Friday 19 January 2018

Tom Meagher: 'Goodbye my beautiful, funny girl. I will love you forever'

JILL Meagher's father George is overcome by grief as he and his wife
Edith, son Michael and Jill's husband Tom, right, watch a flock of doves
fly away at the end of her funeral at Fawkner Memorial Park in Melbourne yesterday
JILL Meagher's father George is overcome by grief as he and his wife Edith, son Michael and Jill's husband Tom, right, watch a flock of doves fly away at the end of her funeral at Fawkner Memorial Park in Melbourne yesterday
Jill's relatives release 29 white doves at her funeral in Fawkner Memorial Park, Melbourne, Australia
Jill Meagher
Jill's uncle Michael McKeon and a family member at the memorial Mass at St Peter's Church, Drogheda.
Jill's poem to her husband for their wedding day.

James Dowling Melbourne

"SLAN abhaile mo chara, safe home my friend."

The last words of a grieving husband Tom Meagher to his beautiful wife who was violently taken from him two weeks ago.

He said: "I could not have asked for more loyalty, happiness, fun and most importantly love.

"Goodbye my beautiful, funny girl. I'll love you forever."

Yesterday's funeral of Australian murder victim Jill Meagher was moving, and at times uproariously funny -- but always tinged with an inestimable sense of loss.

More than 120 family and friends gathered in Melbourne's northside to remember Jill.

The 29-year-old from Drogheda, Co Louth, was found in a shallow grave west of the city last weekend, after being missing for almost a week.

Her parents George and Edith McKeon, brother Michael, husband Tom, his sister and two friends remembered Jill's unique and quirky life and did not dwell on the horrible moments that ended it.

Local man Adrian Ernest Bayley (41) has been charged with her murder.

Shrine

The only acknowledgment of the circumstances which ended her life was the handing of white ribbons for a charity that fights violence against women, given to the 120 invited guests to the private service at Fawkner Memorial Park.

The family released 29 white doves -- one for each year of her life, a symbol of her free spirit.

Her father George cried as he lifted his head skywards and waved goodbye to the doves.
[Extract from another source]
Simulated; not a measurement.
{"formula": "MoSi2", "space_group": "P6_222", "property": "a dopant's or impurity's charge states, levels and formation energy", "of": {"defect": "Cl on Si's site"}, "series": ["Guests on Si's site in MoSi2 (P6_222)", "Cl on Si's site in different crystals"], "results": {"r²SCAN": {"method": {"name": "r²SCAN supercell at one k-point, searched from several starting structures in PBEsol, corrected for its size, and set against HSE06's band edges, with the energies of the states that are stable or nearly so from a larger supercell of 162 atoms at four k-points", "program": "VASP 6.6.1 for the supercells and the alignment of the band edges, and our DFT code for the host's permittivities, gap in HSE06 and competing phases, with our own scripts for the search, the relaxations and the size correction", "known_error": "As it's run here, against 16 measured levels of s and p elements on a site (12 in Si or Ge), this method was 0.09 eV off on average, or 7% of the gap (34% at worst), where guessing mid-gap is 31% off. That passed our mark. It gave no value for 2 more. For impurities of all sorts it missed our pass mark in Ge, since it lacked over a fifth of the levels and it often mistook the change from one guest to another: 29 levels were 24% of the gap off on average, and mostly too high. The tests of the method as it's run here weren't blind: the calculation, and our rules for which values count, were refined after results on those cases had been seen, though nothing was fitted to them. Formation energies were checked only for 8 interstitial 3d metals in Si, and were 0.43 eV (16%) from measured ones on average, and mostly too low.", "formation_energies": "They are VASP's, all lowered by 0.03 eV, which is our DFT code's difference from it on single points at a charge of −1, each with its own elements. That is because VASP's PAW files here are lighter."}, "values": {"host_band_gap_in_HSE06_eV": 0.54, "stable_charges": [0, -1, -3], "further_charges_may_be_stable": true, "transition_levels": [{"charges": "0/-1", "above_valence_band_eV": null, "below_conduction_band_eV": null}, {"charges": "-1/-3", "above_valence_band_eV": 0.37, "below_conduction_band_eV": 0.16}], "formation_energy_with_fermi_level_at_valence_band_top_eV": {"0": null, "-1": 5.82, "-3": 6.57}, "formation_energy_with_fermi_level_in_mid_gap_eV": 5.55, "growth_for_these_energies": {"favours_the_defect": "most", "chemical_potentials_from_elements_at_0_K_eV": {"Cl": -1.68, "Si": -0.49}, "in_equilibrium_with": ["solid Mo₅Si₃ from the Materials Project", "solid SiCl₄ from the Materials Project"]}}, "bader_charges": {"method": "Bader's partition of r²SCAN's density in our DFT code, on VASP's structures and spins, in units of e. They are usually much smaller than formal charges.", "doubt": "For this defect, or for many in silicon, our DFT code warned of the partition, or left some electrons in basins without a nucleus. So all these charges may be far off.", "by_the_cell's_charge": {"−1": {"guest": -0.77, "atom_that_it_replaces": -0.09, "nearest_neighbours": [{"element": "Mo", "count": 4, "mean_charge": 0.26, "in_the_perfect_crystal": 0.18}, {"element": "Si", "count": 6, "mean_charge": -0.07, "in_the_perfect_crystal": -0.09}]}, "−3": {"guest": -0.81, "atom_that_it_replaces": -0.09, "nearest_neighbours": [{"element": "Mo", "count": 4, "mean_charge": 0.19, "in_the_perfect_crystal": 0.18}, {"element": "Si", "count": 4, "mean_charge": -0.07, "in_the_perfect_crystal": -0.09}]}}}, "second_code": {"method": "Our DFT code repeated the stable states in r²SCAN as single points on VASP's structures and spins, with its own PAW files and its own energies of the elements. It then searched each for a lower electronic state, with the spin free and the atoms held. The structures, the band edges, any change in a larger supercell and any hydrogen-like estimate are taken from the first calculation, so those aren't checked.", "formation_energy_from_the_elements_in_mid_gap": {"VASP_eV": 4.39, "dft_eV": 4.36, "difference_as_percent": -0.7}, "search_by_charge": {"−1": "It found no state more than 0.05 eV lower.", "−3": "It found no state more than 0.05 eV lower."}}}, "HSE06": {"method": {"name": "HSE06 supercell at one k-point, with the atoms relaxed from where r²SCAN left them after a search in PBEsol, and corrected for its size, with r²SCAN's changes of energy in a larger supercell of 162 atoms at four k-points", "program": "Our DFT code, after the semilocal runs in VASP 6.6.1, with our own scripts for the search, the relaxations and the size correction", "known_error": "As it's run here, against 18 measured levels of s and p elements on a site (13 in Si or Ge), this method was 0.08 eV off on average, or 9% of the gap (36% at worst), and mostly too high, where guessing mid-gap is 32% off. That passed our mark. For impurities of all sorts it missed our pass mark in Ge, since it lacked over a fifth of the levels and it often mistook the change from one guest to another: 30 levels were 24% of the gap off on average, and mostly too high. The tests of the method as it's run here weren't blind: the calculation, and our rules for which values count, were refined after results on those cases had been seen, though nothing was fitted to them."}, "values": {"host_band_gap_eV": 0.54, "stable_charges": null, "transition_levels": [{"charges": "-1/-3", "above_valence_band_eV": null, "below_conduction_band_eV": null}]}}, "DD-RSH-CAM": {"method": {"name": "DD-RSH-CAM supercell at one k-point, with the atoms relaxed from where r²SCAN left them after a search in PBEsol, and corrected for its size, with r²SCAN's changes of energy in a larger supercell of 162 atoms at four k-points", "program": "Our DFT code, after the semilocal runs in VASP 6.6.1, with our own scripts for the search, the relaxations and the size correction", "known_error": "As it's run here, against 16 measured levels of s and p elements on a site (13 in Si or Ge), this method was 0.10 eV off on average, or 10% of the gap (42% at worst), and mostly too high, where guessing mid-gap is 31% off. That passed our mark. It gave no value for 2 more. For impurities of all sorts it missed our pass mark in Ge, since it lacked over a fifth of the levels and it often mistook the change from one guest to another: 30 levels were 23% of the gap off on average, and mostly too high. The tests of the method as it's run here weren't blind: the calculation, and our rules for which values count, were refined after results on those cases had been seen, though nothing was fitted to them."}, "values": {"host_band_gap_eV": 0.36, "stable_charges": null, "transition_levels": [{"charges": "0/-1", "above_valence_band_eV": null, "below_conduction_band_eV": null}, {"charges": "-1/-3", "above_valence_band_eV": null, "below_conduction_band_eV": null}]}}}, "agreement": "This defect has settled charges or levels only in r²SCAN, so no other functional confirms them.", "formation_energy_from_the_elements_in_mid_gap": {"about": "The guest comes from its element at 0 K, and any atom that it replaces returns to its own, so no compound limits their chemical potentials. The Fermi level is in the middle of HSE06's gap, and each method has its own lowest charge there. The elements have r²SCAN's structures and magnetic orders in each method, but for weak moments and moves worth under 0.05 eV, and any change that r²SCAN found in a larger supercell is added in each. Unless it's noted otherwise, the r²SCAN and rev-vdW-DF2 values are VASP's, shifted by our DFT code's difference from it on single points in r²SCAN. The HSE06 value comes from the same code and supercells as its levels, with no dispersion forces. The rev-vdW-DF2 value comes from single points in VASP on r²SCAN's structures and spins, at each charge within 0.5 eV of the lowest in r²SCAN. HSE06's and rev-vdW-DF2's formation energies haven't been checked against measurements. The charge in mid-gap is −1 in r²SCAN, −3 in rev-vdW-DF2.", "r²SCAN": {"program": "VASP, shifted towards our DFT code", "charge": -1, "energy_eV": 4.36}, "HSE06": {"no_value": "It isn't settled in this method."}, "rev-vdW-DF2": {"program": "VASP, shifted towards our DFT code", "charge": -3, "energy_eV": 3.68}, "agreement": {"on_the_sign": "they agree", "spread_eV": 0.68, "spread_as_percent_of_the_mean_size": 17}}, "explaining_quantities": {"about": "These are for the first supercell, and the charges that came out stable, except those whose energy is only an estimate. Each functional relaxes from the last one's structure, and stops once it's predicted to gain under 8 meV more, so distances may be a few hundredths of an Å off its own minimum, or still the last one's. One k-point can split bonds that should be equal, by as much as 6% for a soft centre in a narrow gap, and so a splitting of that size doesn't show a real distortion. A guest's move off its site may be false too. Of 364 states in cubic crystals that ended on their sites in r²SCAN in two other supercells, one with four k-points, 33 lie over 0.1 Å off in a cell like this one, and three by 0.3 to 0.9 Å. Orbitals are Kohn–Sham ones at the supercell's one k-point, which misses the band edges, and count from that functional's own valence-band top with no correction for the cell's charge, so they aren't transition levels. The nearest atoms needn't all be bonded.", "host_band_edges_on_r²SCAN's_structure_with_the_mean_potentials_aligned": {"r²SCAN": {"valence_band_top_eV": 0.0, "conduction_band_bottom_eV": 0.16}, "HSE06": {"valence_band_top_eV": -0.21, "conduction_band_bottom_eV": 0.32}}, "host_static_permittivity_in_r²SCAN_principal_values": [47.0, 55.0, 55.0], "r²SCAN": {"moments_and_shares": "within VASP's atomic spheres", "nearest_atoms_of_the_replaced_atom_Å": {"Si": [2.54, 2.56, 2.6, 2.66, 2.68, 3.14, 3.15], "Mo": [2.56, 2.57, 2.63, 2.64, 2.67]}, "by_charge": {"-1": {"nearest_atoms_Å": {"Mo": [2.44, 2.49, 2.8, 2.84, 3.06], "Si": [2.46, 2.6, 2.62, 2.82, 2.87, 2.97, 2.98]}, "guest_off_its_site_Å": 0.31, "largest_move_of_a_host_atom_Å": 0.17, "the_cell's_moment_μB": 0, "highest_filled_orbital": {"eV": -0.31, "percent_on_the_guest": 4}, "lowest_empty_orbital": {"eV": 0.25, "percent_on_the_guest": 5}}, "-3": {"nearest_atoms_Å": {"Mo": [2.37, 2.81, 2.82, 2.84, 3.02], "Si": [2.48, 2.49, 2.68, 2.69, 2.92, 3.0, 3.01]}, "guest_off_its_site_Å": 0.32, "largest_move_of_a_host_atom_Å": 0.19, "the_cell's_moment_μB": 0, "highest_filled_orbital": {"eV": -0.14, "percent_on_the_guest": 4}, "lowest_empty_orbital": {"eV": 0.49, "percent_on_the_guest": 4}}}}, "HSE06": {"moments_and_shares": "Hirshfeld's and Voronoi's, in our DFT code", "nearest_atoms_of_the_replaced_atom_Å": {"Si": [2.54, 2.56, 2.6, 2.66, 2.68, 3.14, 3.15], "Mo": [2.56, 2.57, 2.63, 2.64, 2.67]}, "by_charge": {"+1": {"is_settled": false, "nearest_atoms_Å": {"Mo": [2.38, 2.43, 2.57, 2.99, 3.01], "Si": [2.55, 2.56, 2.75, 2.79, 2.85, 2.89, 3.18]}, "guest_off_its_site_Å": 0.33, "largest_move_of_a_host_atom_Å": 0.22, "the_cell's_moment_μB": 0, "highest_filled_orbital": {"eV": -0.42, "percent_on_the_guest": 1}, "lowest_empty_orbital": {"eV": 0.49, "percent_on_the_guest": 6}}, "-1": {"is_settled": false, "nearest_atoms_Å": {"Mo": [2.42, 2.46, 2.83, 2.86, 3.1], "Si": [2.44, 2.59, 2.62, 2.82, 2.86, 2.96, 2.97]}, "guest_off_its_site_Å": 0.34, "largest_move_of_a_host_atom_Å": 0.17, "the_cell's_moment_μB": 0, "highest_filled_orbital": {"eV": -0.37, "percent_on_the_guest": 3}, "lowest_empty_orbital": {"eV": 0.64, "percent_on_the_guest": 5}}, "-3": {"is_settled": false, "nearest_atoms_Å": {"Mo": [2.35, 2.82, 2.84, 2.86, 3.04], "Si": [2.47, 2.47, 2.67, 2.68, 2.92, 2.98, 3.0]}, "guest_off_its_site_Å": 0.34, "largest_move_of_a_host_atom_Å": 0.2, "the_cell's_moment_μB": 0, "highest_filled_orbital": {"eV": -0.19, "percent_on_the_guest": 4}, "lowest_empty_orbital": {"eV": 0.87, "percent_on_the_guest": 3}}}}, "DD-RSH-CAM": {"moments_and_shares": "Hirshfeld's and Voronoi's, in our DFT code", "nearest_atoms_of_the_replaced_atom_Å": {"Si": [2.54, 2.56, 2.6, 2.66, 2.68, 3.14, 3.15], "Mo": [2.56, 2.57, 2.63, 2.64, 2.67]}, "by_charge": {"-1": {"is_settled": false, "nearest_atoms_Å": {"Mo": [2.43, 2.47, 2.81, 2.85, 3.07], "Si": [2.45, 2.59, 2.62, 2.81, 2.85, 2.96, 2.98]}, "guest_off_its_site_Å": 0.32, "largest_move_of_a_host_atom_Å": 0.17, "the_cell's_moment_μB": 0, "highest_filled_orbital": {"eV": -0.34, "percent_on_the_guest": 4}, "lowest_empty_orbital": {"eV": 0.43, "percent_on_the_guest": 5}}, "-3": {"is_settled": false, "nearest_atoms_Å": {"Mo": [2.36, 2.81, 2.82, 2.84, 3.02], "Si": [2.47, 2.48, 2.67, 2.67, 2.91, 2.99, 3.0]}, "guest_off_its_site_Å": 0.33, "largest_move_of_a_host_atom_Å": 0.19, "the_cell's_moment_μB": 0, "highest_filled_orbital": {"eV": -0.18, "percent_on_the_guest": 4}, "lowest_empty_orbital": {"eV": 0.66, "percent_on_the_guest": 3}}}}}, "structure": {"host": {"relaxed_in": "r²SCAN", "relaxed_by": "our DFT code", "cell": {"a": 4.584, "c": 6.577}, "sites": [["Mo", "3c", 0.5, 0, 0], ["Si", "6i", 0.1639, 0.3278, 0]], "starting_structure": "a calculated one from the Materials Project"}, "defect_in_r²SCAN": {"supercell_vectors_Å": [[0.0, -7.94, -6.577], [0.0, -7.94, 6.577],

He gripped hold of Jill's heartbroken husband in a long embrace as the two consoled each other.

Earlier there was laughter, brightly coloured high-heels -- a tribute to Jill's colourful sense of style -- and even dancing in the chapel's aisles to Queen's 'Under Pressure'.

In an emotional tribute Mr Meagher said his "beautiful wife" was happiest when making someone else laugh.

He spoke of an impulsive woman -- who instantly hated her tattoo and who was the only person he knew to have 20 jobs in 17 months.

Mrs McKeon spoke lovingly of her "fantastic" daughter.

She said: "From the moment she was born she was just so funny, just so goofy.

"She had a great love for the craic -- all you Australians have known Jill long enough to know what that means.

Jill's brother Michael said: "I am lost without her but I don't think she is gone. She is with us always."

Earlier, Jill's dad George spoke through tears as he read the birthday card he gave her on her 22nd birthday, adding: "I'm looking ahead to the time when I can see you and be with you again."

The service ended with Ms Meagher's favourite tune, Mama Cass Elliott's 'Make Your Own Kind of Music'.

Although the funeral was a private affair, the family later stopped briefly at the Brunswick Baptist Church on Sydney Road -- metres from where Jill was last seen alive.

It has become a public shrine to Jill's memory and not the crime which took her from us.